String result = decoratedSupplier.get();

Fallback strategies

StrategyExample
Cached dataReturn the last known good response
Default valueReturn a static default
Degraded responseReturn partial data (skip the failing dependency)
Alternative serviceCall a backup API
Queue for laterAccept the request, process when dependency recovers
// Fallback: cached data
String getFallbackPrice(String productId) {
    return priceCache.get(productId); // last known price
}

// Fallback: degraded response
UserProfile getFallbackProfile(String userId) {
    User user = userService.getUser(userId); // this works
    // Skip recommendations (that service is down)
    return new UserProfile(user, List.of(), List.of());
}

Combining patterns

Patterns work best together.
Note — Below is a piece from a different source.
First-principles data

* orthorhombic Nb1 Rh5 (space group Cmmm): DFT-HSE06 bulk modulus 280 GPa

Order matters:

Retry → Circuit Breaker → Bulkhead → Timeout → Fallback
Supplier<String> resilientCall = Decorators
    .ofSupplier(() -> callExternalService())
    .withRetry(retry)                  // retry transient failures
    .withCircuitBreaker(circuitBreaker) // stop calling if failing
    .withBulkhead(bulkhead)            // limit concurrency
    .withFallback(asList(Exception.class), e -> fallbackResponse())
    .decorate();

Spring Boot integration

@Configuration
class ResilienceConfig {

    @Bean
    fun paymentCircuitBreaker(): CircuitBreaker {
        val config = CircuitBreakerConfig.custom()
            .failureRateThreshold(50f)
            .slidingWindowSize(10)
            .waitDurationInOpenState(Duration.ofSeconds(30))
            .build()
        return CircuitBreaker.of("payment", config)
    }

    @Bean
    fun paymentRetry(): Retry {
        val config = RetryConfig.custom()
            .maxAttempts(3)
            .waitDuration(Duration.ofMillis(500))
            .retryExceptions(IOException::class.java)
            .build()
        return Retry.of("payment", config)
    }
}

@Service
class PaymentService(
    private val circuitBreaker: CircuitBreaker,
    private val retry: Retry,
    private val paymentClient: PaymentClient
) {
    fun processPayment(orderId: String, amount: Double): PaymentResult {
        val decoratedCall = Decorators.ofSupplier {
            paymentClient.charge(orderId, amount)
        }
            .withRetry(retry)
            .withCircuitBreaker(circuitBreaker)
            .withFallback(listOf(Exception::class.java)) {
                PaymentResult.Pending(orderId) // try again later
            }
            .decorate()

        return decoratedCall.get()
    }
}

Monitoring resilience

Track these metrics:

MetricWhy
Retry countHigh retries = unstable dependency
Circuit state changesCLOSED→OPEN = dependency degraded
Timeout rate> 1% = dependency too slow
Bulkhead rejectionsResources exhausted
Fallback invocationsSystem operating in degraded mode

Resilience4j integrates with Micrometer for metrics:

CircuitBreaker circuitBreaker = CircuitBreaker.of("payment", config);
TaggedCircuitBreakerMetrics.ofCircuitBreakerRegistry(circuitBreakerRegistry)
    .bindTo(meterRegistry);

Summary

PatternPreventsTradeoff
RetryTransient failuresIncreased latency, possible duplicates
TimeoutIndefinite blockingMight timeout during normal slow response
Circuit BreakerCascading failuresTemporary unavailability of a feature
BulkheadResource exhaustionLimited concurrency per dependency
FallbackTotal failureDegraded user experience

Design for failure means accepting that dependencies will fail and planning what happens when they do. The goal isn’t zero failures — it’s graceful degradation: the system keeps working, perhaps with reduced functionality, while the failing component recovers.